Comment by Kip Colegrove — November 10, 2009 @ 4:23 pm
Your reference to Barfield on words and your foray into etymology reminded me of something in C. S. Lewis’s introduction to his Studies in Words. He remarks that the “philologist’s dream” of a “perfect semantic tree,” all the branches of meaning perfectly accounted for, is perhaps never achieved. And he adds, “all studies end in doubts.” Nevertheless, he thinks (if I’m reading him right) that such studies are important because they help us to understand the background of meaning, its historical depth and volume, so to speak, and thus to be better word-users ourselves.
Lewis said elsewhere that the past has a determinate nature and to that extent resembles eternity. That being so (if, again, I read him right), the history of words has a kind of real presence in every utterance, spoken on the cutting edge of time, which ought to be honored–indeed celebrated–through serious investigation. (I don’t think he would object to the theological move implied by my use the phrase “real presence”).

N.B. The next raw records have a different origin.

Calculated properties

| Compound | Space group | Theory | Result |
|---|---|---|---|
| Ti5Si | P-62m | DFT-r2SCAN | bulk elastic modulus 130 GPa |
| monoclinic Ag₅Al₂ | C2/c | DFT-r2SCAN | imaginary dielectric function ε2 (interband only) at 0.5 eV 88; imaginary dielectric function ε2 (interband only) at 0.75 eV 46; imaginary dielectric function ε2 (interband only) at 1 eV 33; imaginary dielectric function ε2 (interband only) at 1.25 eV 18; imaginary dielectric function ε2 (interband only) at 1.5 eV 12; imaginary dielectric function ε2 (interband only) at 2 eV 10 |
| monoclinic Li₄TiTe₃O₁₂ | P2 | DFT-r2SCAN | energy separation between the two highest valence bands 1.21 eV |
| BaCoCm2S5 | I4/mcm | DFT-r2SCAN | E_hull 20 meV atom⁻¹; cohesive energy 5.16 eV atom⁻¹; mass per unit volume 6.93 g/cc; total magnetic moment 0.00 μB per formula unit; ΔHf (incl. SOC) -1.916 eV atom⁻¹ |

r2SCAN on HSE06 geometries run on 4H-SiC, As-on-Si substitution complexed with interstitial C, 4H polytype, charge 0, spin 1/2, on the hexagonal site of Si, about Cs symmetry, nucleus: C with 4 Si at 1.85 to 1.89 Å, 3.72 Å from the atom with the most spin, mean of 2 alike finished: integrated spin magnetization in the atom's Voronoi volume = 0.024 electrons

cubic Cu [Fm-3m, no. 225], adsorbed H* on the (111) facet, H in an hcp site at the close-packed B-type step (triangular microfacet) of unreconstructed vicinal (332), coordinated to 1 step-edge Cu and 2 terrace Cu, terrace width 11.7 Å, one H per 7.6 Å of step; r2SCAN+rVV10 on rescaled PBEsol geometries (remark: not checked against measurements; sensitive to the k-mesh); relative energy ΔE with respect to the most favorable terrace site: -0.03 eV
hexagonal Ru [P6_3/mmc, no. 194], adsorbed C* on the (0001) facet, (01-19) vicinal slab, no reconstruction, alternating A/B steps, avg. terrace width 10.5 Å, coverage: 1 C per 8.1 Å of step, site: hcp at B step (close-packed, triangular microfacet), C-Ru bonds: 2 terrace + 1 step foot; DFT (PBEsol) (remark: not checked against measurements); relative energy ΔE with respect to the most favorable terrace site: 0.29 eV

Computed values

r2SCAN gives B6 Ba3 Ge2 O16 (P-1, triclinic) a vibrational free energy (50 K) of 99 meV/atom, a vibrational free energy (100 K) of 97 meV/atom, a vibrational free energy (200 K) of 89 meV/atom, a vibrational free energy (298 K) of 76 meV/atom, a vibrational free energy (600 K) of 4 meV/atom and a vibrational free energy (1000 K) of -140 meV/atom.
r2SCAN+rVV10 gives Cr1 Cu2 S4 (P-42m, tetragonal) a vibrational free energy (50 K) of 46 meV/atom, a vibrational free energy (100 K) of 43 meV/atom, a vibrational free energy (200 K) of 28 meV/atom, a vibrational free energy (298 K) of 5 meV/atom, a vibrational free energy (600 K) of -108 meV/atom and a vibrational free energy (1000 K) of -315 meV/atom.
r2SCAN predicts that B2 Li3 O6 Sc1 (P2_1/c, monoclinic) has a vibrational free energy (50 K) of 96 meV/atom, a vibrational free energy (100 K) of 95 meV/atom, a vibrational free energy (200 K) of 90 meV/atom, a vibrational free energy (298 K) of 79 meV/atom, a vibrational free energy (600 K) of 14 meV/atom and a vibrational free energy (1000 K) of -123 meV/atom.
r2SCAN predicts that La5Sn2O12 (C2/m) has a vibrational free energy (50 K) of 52 meV/atom, a vibrational free energy (100 K) of 50 meV/atom, a vibrational free energy (200 K) of 38 meV/atom, a vibrational free energy (298 K) of 18 meV/atom, a vibrational free energy (600 K) of -84 meV/atom and a vibrational free energy (1000 K) of -276 meV/atom.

Calculated properties

Compound; Space group; System; Method; Remark; Result; experiment
rhombohedral CoGaF₆; R-3; lattice fixed to that of CrCoF₆; DFT (r2SCAN); -; largest local magnetic moment (spin contribution) 3.218 Bohr magnetons; -
TiAl3-type Pd₃Ta; -; (110) biaxial strain, ε = +1%; EAM (force field); -; atomic volume 16 Å3/atom; unstrained Pd3Ta (I4/mmm): volume 15.01 Å³/atom (diffraction)
orthorhombic NiIr₅; Cmmm; -; SevenNet-l3i5 (machine-learned potential); -; "modulus of rigidity (Hill average) 111.6 GPa; isotropic Young's modulus in the Voigt–Reuss–Hill (VRH) scheme 299.9 GPa; Poisson's ratio (Voigt–Reuss–Hill average) 0.344; polycrystalline longitudinal sound velocity 4.820 km/s; S-wave velocity of the polycrystalline material 2.353 km/s; θD from the mean sound velocity 326.5 K"; -
triclinic C₁₈H₁₀F₆; P-1; under an applied pressure of 4 GPa; DFT (LDA); -; atomic volume 8 Å3/atom; C18H10F6 (P-1) at ambient pressure: volume 10.45 Å³/atom (183 K, diffraction)
CsCl-type AlRh; -; -; TASK; -; "N(E) within ~0.2 eV of EF 0.254 states/eV per atom; average Fermi velocity 6.276 10⁵ m/s"; -
tetragonal Cs₃O₄F; I4/mmm; -; DFT (LDA); -; N(E) within ~0.2 eV of EF 1.569 states/eV per atom; -
trigonal Mo₂SnSe₄Te₂; P3m1; -; r2SCAN+rVV10; -; calculated energy gap 0.0 eV; -
tetragonal PtRu₃; I4/mmm; -; DFT-PBEsol; -; atomic volume 14 Å3/atom; -
trigonal AlGaNSb; P3m1; -; PBEsol+D3; -; "N(E) within ~0.2 eV of EF 0.322 states/eV per atom; average Fermi velocity 5.153 10⁵ m/s"; -
tetragonal AuPtTaMg; P4mm; -; hybrid DFT (HSE06); -; "N(E) within ~0.2 eV of EF 0.373 states/eV per atom; average Fermi velocity 7.355 10⁵ m/s"; -
orthorhombic Si₈C₂SnGe₅; Fmm2; +1.5% [100]/[010] shear strain; DFT (r2SCAN); -; "mean distance to the closest neighbouring atom 2.265 Å; shortest Ge–neighbor distance in the first coordination shell 2.341 Å; d_max from Ge to its first coordination shell 2.364 Å"; -
monoclinic ordered Sr₀.₅Ca₀.₅N₂; C2; under an applied pressure of 6 GPa; hybrid DFT (HSE06); -; calculated energy gap 0.0 eV; -
orthorhombic Al₂ZnPt₅; Cmmm; lattice fixed to that of Ni₅ZnAl₂; hybrid DFT (HSE06); -; calculated energy gap 0.0 eV; -
YLuZn2P2O2; P2/m; -; DFT (LDA); doubtful: it includes the strain energy of another functional's geometry; E_form -2.0 eV per atom; -
MoWS₃Te; -; 2D sheet, ε_biax = +3.2% in plane; optB88-vdW; doubtful; electron affinity 5.1 eV; -
cubic Cu₃BeTe₄; P-43m; -; N12; -; E_form 0.0 eV per atom; -
tetragonal ordered Hf₀.₂₅Zr₀.₇₅O₂; I-42m; (100) biaxial strain, ε = +1.5%; MN15-L; -; "strong-absorption onset (α = 10 μm⁻¹) 5.276 eV; optical reflectance for 589 nm light 14.38 %; refractive index at a wavelength of 589 nm 2.222; 589 nm extinction coefficient 0.000; refractive index at a wavelength of 193 nm 3.020; 193 nm extinction coefficient 0.735"; -
tetragonal ZrSrO₃; -; -; DFT (r2SCAN); -; atomic volume 14 Å3/atom; ZrSrO3 (Pnma): volume 13.79 Å³/atom (diffraction)
trigonal VHfS₃Te; P3m1; -; r2SCAN+rVV10; -; "N(E) within ~0.2 eV of EF 0.399 states/eV per atom; spin polarisation near the Fermi level 75.99 %; largest local magnetic moment (spin contribution) 1.531 Bohr magnetons"; -
chalcopyrite GaCuS₂; -; -; DFT-PBEsol; -; calculated smallest valence-to-conduction band gap at the same k-point 0.842 eV; band gap 2.4 eV (chalcopyrite)
monoclinic C₂N₂Se₄; P2₁/c; -; PET-MAD-S 1.6+D3(BJ) (machine-learned potential); -; E_form 0.4 eV per atom; -
orthorhombic MoY₂O₆; Aea2; lattice fixed to that of Bi₂MoO₆; DFT (r2SCAN); doubtful; direction-averaged hole mass mh (harmonic mean) 1.732 m_e; -
NaSr2Fe2N3; C2/c; -4.5% uniaxial strain along [100], other dimensions held; DFT-PBEsol; -; calculated smallest valence-to-conduction band gap at the same k-point 0.317 eV; -
hexagonal Co₃Mn; P-6m2; -; DFT (r2SCAN); -; net spin moment 2.2 μ_B/atom; Co0.75Mn0.25 (alloy, Fm-3m): saturation moment per atom 0.5 μB (magnetisation)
{"compound": "Mg5CdAs", "space_group": "P4/mmm, No. 123", "method": "r2SCAN+rVV10", "solar absorptance of a flat surface [%]": 34, "Q_LSP (−ε′/ε″) at 800 nm": 0.33}
{"compound": "BaPd", "space_group": "Pm-3m", "method": "r2SCAN", "formation enthalpy [eV/atom]": -0.51}
{"compound": "Ca2InN", "space_group": "Cmcm, No. 63", "method": "r2SCAN+rVV10", "spin polarization of the current (negative for minority spin) [%]": 0.0, "rms electron velocity at the Fermi level [10⁵ m/s]": 4.68, "minimum directional plasma frequency [eV]": 0.56, "ρλ figure of merit [10⁻¹⁶ Ω m²]": 32.8, "minimum ρλ over the transport axes [10⁻¹⁶ Ω m²]": 16.9, "resistivity–mean free path product along the least favorable axis [10⁻¹⁶ Ω m²]": 461.0}
{"compound": "ZrOSe", "space_group": "P213", "method": "r2SCAN", "magnetic moment [μ_B/atom]": 0.00}
{"compound": "W2Tc2Al11", "space_group": "P-1, No. 2", "method": "r2SCAN, from the Fermi surface", "mean intraband plasma frequency [eV]": 1.87}
{"compound": "PbSn2I6", "space_group": "R-3m, No. 166", "method": "HSE06", "computed minimum direct band gap [eV]": 2.45}
{"compound": "Ca10V6O25", "space_group": "P-6, No. 174", "method": "HSE06", "computed Eg [eV]": 3.77}
{"compound": "trirutile-type lithium hexafluorotitanate", "method": "r2SCAN", "high-frequency relative permittivity": 2.37, "wavenumber of the lowest optical phonon at the Γ point [cm⁻¹]": 69, "top of the phonon spectrum at Γ with the LO–TO correction applied [cm⁻¹]": 719, "frequency of the softest polar mode [cm⁻¹]": 213, "birefringence in the static limit": 0.030}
Calculated properties

## a single Cu adatom on two layers of pseudomorphic Ta on Mo(110)
r2SCAN+rVV10 results
remark: this method missed its lab check on metal adatoms; the added element's arrangement is assumed
adsorption energy from the free atom (negative if bound): -4.114 eV

## a single Ir adatom on Ni(111)
RPBE results
remark: the same calculation in r2SCAN+rVV10 missed its lab check on metal adatoms
adsorption energy from the free atom (negative if bound): -4.507 eV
Within HSE06, the vacancy–Si complex (VC–SiC) in cubic diamond (carbon) (global-minimum configuration found for each charge state) is found to have a change in defect formation energy at -1.5% volumetric strain under hydrostatic deformation, charge state 0 of 137 meV, a change in defect formation energy at +1.5% volumetric strain under hydrostatic deformation, charge state 0 of -144 meV, a formation energy relative to the unstrained crystal at -2% biaxial strain in the (001) plane, most stable orientation, defect charge 0 of 282 meV, a formation energy relative to the unstrained crystal at +2% biaxial strain in the (001) plane, most stable orientation, defect charge 0 of -384 meV, an E_form(ε = -1%) − E_form(ε = 0), uniaxial σ ∥ [110], q = 0, lowest-energy orientation of -66 meV and an E_form(ε = +1%) − E_form(ε = 0), uniaxial σ ∥ [110], q = 0, lowest-energy orientation of -227 meV.
Within HSE06, Al on the C site (AlC) in 4H-carborundum (global-minimum configuration found for each charge state) (remark: the same atoms are lower as another defect; the spin is unsure; not checked against measurements) is found to have a change in charged-state formation energy at E_F = VBM, q = +1, hydrostatic ΔV/V = -1.5% of 368 meV, a change in charged-state formation energy at E_F = VBM, q = +1, hydrostatic ΔV/V = +1.5% of -361 meV, an E_form(ε_biax = -2%) − E_form(ε_biax = 0), (001) plane, q = +1, E_F = E_V of 722 meV, an E_form(ε_biax = +2%) − E_form(ε_biax = 0), (001) plane, q = +1, E_F = E_V of -601 meV, an E_form(ε = -1%) − E_form(ε = 0), uniaxial σ ∥ [100], q = +1, E_F = E_V, lowest-energy orientation of 194 meV and an E_form(ε = +1%) − E_form(ε = 0), uniaxial σ ∥ [100], q = +1, E_F = E_V, lowest-energy orientation of -103 meV.
La on Hf's site next to interstitial H in HfZrO4 (Pc) (an ordered alloy, in its lowest form at each charge) was studied in HSE06 (remark: not checked against measurements), where its change in charged-state formation energy at E_F = VBM, q = -2, hydrostatic ΔV/V = -1.5% equals 337 meV, its change in charged-state formation energy at E_F = VBM, q = -2, hydrostatic ΔV/V = +1.5% equals -314 meV, its E_form(ε_biax = -2%) − E_form(ε_biax = 0), (001) plane, q = -2, E_F = E_V equals 406 meV, its E_form(ε_biax = +2%) − E_form(ε_biax = 0), (001) plane, q = -2, E_F = E_V equals -383 meV, its change in defect formation energy at -1% strain under uniaxial stress along [100], charge state -2, Fermi level at the VBM equals 30 meV and its change in defect formation energy at +1% strain under uniaxial stress along [100], charge state -2, Fermi level at the VBM equals -32 meV.
First-principles data

amorphous SiO2 with 4.1 OH per nm², reaction GeH4 → GeH3* + H* (with the H going to the surface's O, opening one of the surface's Si-O bonds), 1.45 nm² cell; r2SCAN+rVV10 (remark: one patch of a glass that a learned potential made; the reference surface relaxed to a lower form; the slab has a lower form); final-state (FS) bond length of the new H–O bond 0.97 Å; final-state (FS) bond length of the new Ge–Si bond 2.37 Å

So we incarnate meaning with each use of a word, whether or not we are aware the history behind it, and because this occurs in time, the zone of mutablity, the meaning changes a little every time the word is used. This is the most ordinary thing in the world for us language users, and yet it constitutes both a noble and a scary responsibility. Our speech, our use of words, is real creation of determinate reality–or, as Lewis would say, it *participates* in real creation.
A bit abstruse and high-flown, perhaps, but to a poet and theologian this kind of thing really matters. As it does, in one way or another, to all wordsmiths.
Comment by elizabeth — November 10, 2009 @ 10:27 pm
Green_knight: I feel as you do about danger and peril–danger is, in a way, mundane, and peril (unless it’s tongue in cheek, Perils of Pauline sort of thing) has that Siege Perilous aura…almost (and sometimes definitely) a spiritual component.
Gerd: I agree–Story alone can drag me through once, but it takes some quality to the writing for re-reading.
Dave: I remember that passage, though I hadn’t thought of it when writing this. I haven’t re-read Williams for years now, though I have re-read Barfield. Hmmm. Need to re-find the Williams (things have migrated off one particular shelf.)
Kip: Certainly the entire history of the word–every word–matters to those of us who write. Or those who write mindfully, I should say. When I was writing the first Paks books, I spent hours with every dictionary in the house, including Greek, Latin, and Latvian lexicons. And yet, for some readers, nothing works. I’ve seen discussions of the books in which readers thought the language was barely adequate (along with a host of other faults.) I myself cannot appreciate all other writers, even some of those considered excellent.
Comment by Elizabeth D. — November 15, 2009 @ 6:26 pm
O.K… here I must insert my 2 cents.
“Nominalism” has a history, starting with Ovid, and it has caused such things as representationalism, and other such ideas which claim that every word is, in fact, a lie.
But literature tells the truth about humanity, not lies. Somewhere, especially in a Medieval-feeling story, there must be a truth in the words, or the reader will not have a “suspension of disbelief.”
At one time, everything had a meter, rhyme scheme, and also an order of unfolding a story. These rules of “rhetoric” are not often taught. First, the poet must salute the hero’s family, or the gods. The rhythm chosen also must match the occasion and style of the speaker. (I personally have a lot of trouble matching style.)
So, who is talking? A gnome. Without being funny or stilted (which they often are), the gnome would present himself in the most formal possible way. Does he chant, intone, sing, or something else? Intone might do for a religious invocation, or maybe that is the word that is more neutral. Sing might do for poetry. Chant might work, or he might monotonously repeat the words. Certainly he doesn’t just “say” them.